The Hefty “Costs” Of Not Following e-Discovery Best Practices - Part 1
Part 1 (read Part 2 here)
A significant cost award - £578,444.17, was handed down by the British High Court of Justice against MGA Entertainment after it notified the court that it missed producing approximately 84,000 disclosure documents three weeks prior to the start of trial in a patent claim brought against it by Cabo Concepts. In handing down the decision, the judge criticized both MGA and its legal representative, Fieldfisher, for not following e-discovery best practices.
At the heart of the issue was a dispute between the parties over the expertise of MGA’s in-house IT team. Counsel for Cabo Concepts accused Fieldfisher and its in-house document review provider, Condor Alternative Legal Solutions of “inadequate supervision of the e-disclosure process.” The court agreed noting that Fieldfisher “ought to have applied a more rigorous approach to examining the assurances from its client that it had the necessary expertise.”
The judge explained, “This lack of supervision appears to lie at the root of the problems that then occurred, not least because, as it turns out, MGA’s in-house IT team did not have the necessary levels of experience or knowledge of best practice required for the conduct of a substantial disclosure exercise of this type, involving in excess of 1 million documents.”
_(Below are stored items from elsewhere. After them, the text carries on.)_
ML estimates for materials that may not exist.

Within ML-HSE06, on the structure from optB86b-vdW, rhombohedral S3SbSi in R-3, rhombohedral is found to have an ion-clamped dielectric constant from the HSE06 hybrid functional of 8.1.
orthorhombic HfMgSe3 in Cmc21, orthorhombic was studied in ML-hybrid DFT (HSE06), where its ε_∞ equals 6.99.
Within ML-hybrid DFT (HSE06), trigonal AgF6RhZn in P-31c, trigonal is found to have an ε_∞ of 2.60.
Ba7Rh(BO3)6 in R-3 was studied in ML-DFT (r2SCAN), where its electronic contribution to the dielectric constant from r2SCAN equals 3.77.
orthorhombic FNaO3W in Cmc21, orthorhombic was studied in ML-hybrid DFT (HSE06), where its ε_∞ equals 3.26.
Within ML-hybrid DFT (HSE06), InTaB2O6 in P4/nbm is found to have an ε_∞ of 3.70.
monoclinic GaO6ScTiZn in P2/m, monoclinic was studied in ML-DFT (r2SCAN), where its electronic contribution to the dielectric constant from r2SCAN equals 4.55.
Within ML-hybrid DFT (HSE06), hexagonal N7RbSc2Zn3Zr2 in P63/m, hexagonal is found to have an ε_∞ of 6.63.
Within ML-r²SCAN and r²SCAN+rVV10, tetragonal sodium hydrosulfide (NaSH) in P4/nmm, tetragonal is found to have an ε_∞ of 3.01.
tetragonal In8PbSe20Zn6 in I-4, tetragonal was studied in ML-r²SCAN and r²SCAN+rVV10, where its ε_∞ equals 7.72.
Within ML-DFT (r2SCAN), rhombohedral MgSi62Tc in R3m, rhombohedral is found to have an ε_∞ of 12.6.
MgNb2O6 in P21 was studied in ML-HSE06, on the structure from r²SCAN+U, where its ε_∞ equals 4.59.
Bi2O2(CN2) in P-3m1 was studied in ML-hybrid DFT (HSE06), where its ε_∞ equals 5.55.
Within ML-DFT (r2SCAN), TlBiCr2O8 in P-3 is found to have an ε_∞ of 4.17.
orthorhombic phosphorus pentoxide (P2O5) in Pnma, orthorhombic was studied in ML-r²SCAN and r²SCAN+rVV10, where its ε_∞ equals 2.59.
Within ML-hybrid DFT (HSE06), tetragonal ordered CdSe0.5Te0.5 in I-42d, tetragonal is found to have an ε_∞ of 6.67.
Within ML-hybrid DFT (HSE06), monoclinic NbO6PbTa in Cm, monoclinic is found to have an ε_∞ of 4.81.
Within ML-hybrid DFT (HSE06), AlHf3N5 in Cm is found to have an ε_∞ of 6.53.
orthorhombic As3In5Li2Te4 in Cmc21, orthorhombic was studied in ML-hybrid DFT (HSE06), where its ε_∞ equals 8.4.
Na2MnCu2SiSe5 in Pmn21 was studied in ML-DFT (r2SCAN), where its electronic contribution to the dielectric constant from r2SCAN equals 6.13.
Within ML-r²SCANh, LaScNi2Bi2 in P-4m2 is found to have an ε_∞ of 18.2.
Within ML-hybrid DFT (HSE06), Rb4Na2Ge9Te14O7 in Cmcm is found to have an ε_∞ of 5.10.
rhombohedral ordered Mg0.2Cd0.8Se in R3m, rhombohedral was studied in ML-r²SCAN and r²SCAN+rVV10, where its ε_∞ equals 5.90.
Within ML-hybrid DFT (HSE06), triclinic Ca2Hf5O12 in P-1, triclinic is found to have an ε_∞ of 3.82.
orthorhombic Cu2LaO12Sm3Ti2 in Pmmm, orthorhombic was studied in ML-hybrid DFT (HSE06), where its ε_∞ equals 5.06.
Within ML-hybrid DFT (HSE06), triclinic Ba4Co3O20Ru4Tl in P1, triclinic is found to have an ε_∞ of 6.09.
MgSe in P63mc was studied in ML-hybrid DFT (HSE06), where its ε_∞ equals 4.22.
Be2Ag3SbO6 in C2/m was studied in ML-DFT (r2SCAN), where its ε_∞ equals 5.03.
triclinic S13Sr8Te3Zn8 in P-1, triclinic was studied in ML-HSEsol, where its ε_∞ equals 5.25.
Within ML-r²SCAN+U and HSE06, trigonal CaF6NiSr in P-31c, trigonal is found to have an ε_∞ of 2.06.
Within ML-hybrid DFT (HSE06), orthorhombic LaPS3 in Pna21, orthorhombic is found to have an ε_∞ of 6.42.
monoclinic Al3NbSe4Te5V2 in Cc, monoclinic was studied in ML-hybrid DFT (HSE06), where its ε_∞ equals 8.2.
Predictions of a model fitted to DFT (not first-principles results)

When largely disordered PtZr on amorphous HfO2 with 2 O/nm² between them is calculated with ML-r2SCAN (remark: a learned potential made the glass), the unrelaxed work of separation is 4.0 J/m².

When crystalline Ta on amorphous HfSiO<sub>4</sub> is calculated with ML-r2SCAN (remark: a learned potential made the glass), the unrelaxed work of separation is 2.6 J/m².

When Zn3Nb on amorphous ZrO2 is calculated with ML-r2SCAN (remark: a learned potential made the glass), the unrelaxed work of separation is 1.2 J/m².

When SbHf on amorphous HfO<sub>2</sub> is calculated with ML-r2SCAN (remark: a learned potential made the glass), the unrelaxed work of separation is 1.7 J/m².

Of additional concern to the court was that Fieldfisher did not question the information they received from MGA as to the expertise of its IT team and nor did they instruct an e-disclosure expert (whether Condor or anyone else) to consider the approach that MGA intended to take to the identification and collection of documents and whether that approach was in accordance with best practice.
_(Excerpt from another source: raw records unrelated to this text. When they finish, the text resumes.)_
Estimates from a network trained on simulations for possibly hypothetical materials (not calculations):

formula & symmetry & case & method & remark & result \\
\hline
La$_{4}$CoCuSi$_{3}$ & P2$_{1}$/m & - & ML-r2SCAN meta-GGA & - & predicted band gap 0.00 eV \\
K$_{2}$HgSiTe$_{4}$ & C2/c & (22-1) surface plane & ML-r²SCAN+rVV10 & - & ionization potential (IP) 4.59 eV \\
FeCo$_{6}$Cu$_{2}$Bi$_{2}$Sb & Amm2 & Va$_\text{Co}$[0] defect, Co-rich & ML-r2SCAN meta-GGA & - & defect formation energy 0.03 eV \\
AlVO$_{4}$ & Fddd & - & ML-r²SCAN+rVV10 & - & E$_{form}$ -2.87 eV/atom \\
SrTi4(AsO4)6 & Cm & Al on Ti's site & ML-HSE06 hybrid DFT & further charges may be stable & (+/0) CTL above the VBM 0.72 eV \\
Na$_{2}$CS$_{3}$ & C2/c & (021) surface plane & ML-r²SCAN+rVV10 & - & surface energy 0.28 J/m² \\
RuC$_{4}$O$_{4}$ & Ibam & - & ML-r²SCAN and r²SCAN+rVV10 & - & ε(0) 5.84 \\
TlNiVBr6 & C2 & - & ML-r2SCAN meta-GGA & - & incompressibility 15.5 GPa \\
Pt$_{3}$Sn(111) deposited on Y$_{2}$SiO$_{5}$(001) & - & - & ML-r²SCAN+rVV10 with HSE06 band edges & - & electron Schottky barrier 3.88 eV \\
amorphous SiO2/HfO2 with an oxide layer of 75% Ti and 25% Sn & - & - & ML-r2SCAN meta-GGA & a learned potential made the glass; this method failed a lab check; the HfO2 is largely crystalline & threshold voltage shift -0.130 V \\
SrGa$_{2}$ & I4$_{1}$/amd & Va$_\text{Ga}$[0] defect, Ga-rich & ML-r2SCAN meta-GGA & - & defect formation energy 1.58 eV \\
crystalline Ru$_{3}$Lu gate on a-Al$_{2}$O$_{3}$ & - & - & ML-r2SCAN meta-GGA & a learned potential made the glass; this method failed a lab check & effective work function (EWF) 4.09 eV \\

# ML estimates for materials that may not exist

| formula | symmetry | theory | remark | result |
|---|---|---|---|---|
| CsB₈(110) | Cmmm | an ML model of the study of adsorption in HSE06 (starting from r2SCAN's structures) | - | H₂O adsorption energy (HSE06) -0.90 eV |
| Cd0.8125Mg0.1875Se0.375Te0.625/Zn0.1875Mg0.8125Te on CdTe(001) | - | ML-HSE06+SOC | this method failed a lab check | electron barrier from Cd₀.₈₁₂₅Mg₀.₁₈₇₅Se₀.₃₇₅Te₀.₆₂₅ into Zn₀.₁₈₇₅Mg₀.₈₁₂₅Te 1.01 eV |
| W(100) (Im3̄m)/ErSb(100) (Fm3̄m) stack | - | ML-r2SCAN+rVV10 | this method failed a lab check | work of separation W_sep 3.06 J/m² |
| WMo₂N₃ | P3̄1m | ML-r²SCAN | - | plasma frequency 4.70 eV |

Smith J stated in her judgment that the identification of an email that was not disclosed should have, a the very least, prompted the law firm to re-run that data collection. The court noted that given Fieldfisher’s responsibility to ensure the preservation of data, it ought to have been aware of the detail of the litigation holds put in place by their client and, if it had, there would have been no question of forming the view that the re-run might not reveal the missing email.
The judge ordered that Cabo should have its costs on account in the amount of 45% of its total legal costs incurred in preparation for the trial. As the total cost of the preparation was £1,285,431.49, MGA Entertainment was ordered to pay Cabo £578,444.17.
Courts are consistently holding up e-discovery best practices as the standard to which counsel and parties in a litigation must adhere to. It is clear from this decision that courts expect legal advisors to have the expertise to advise their clients on the e-discovery process or at minimum to diligently supervise external vendors with appropriate expertise. The decision also highlighted the potential risks of having internal IT teams lead the e-discovery process when it may not be IT’s true area of expertise. Data identification, collection, processing and analysis can be tricky. Not having the right expertise in place can clearly be a costly mistake.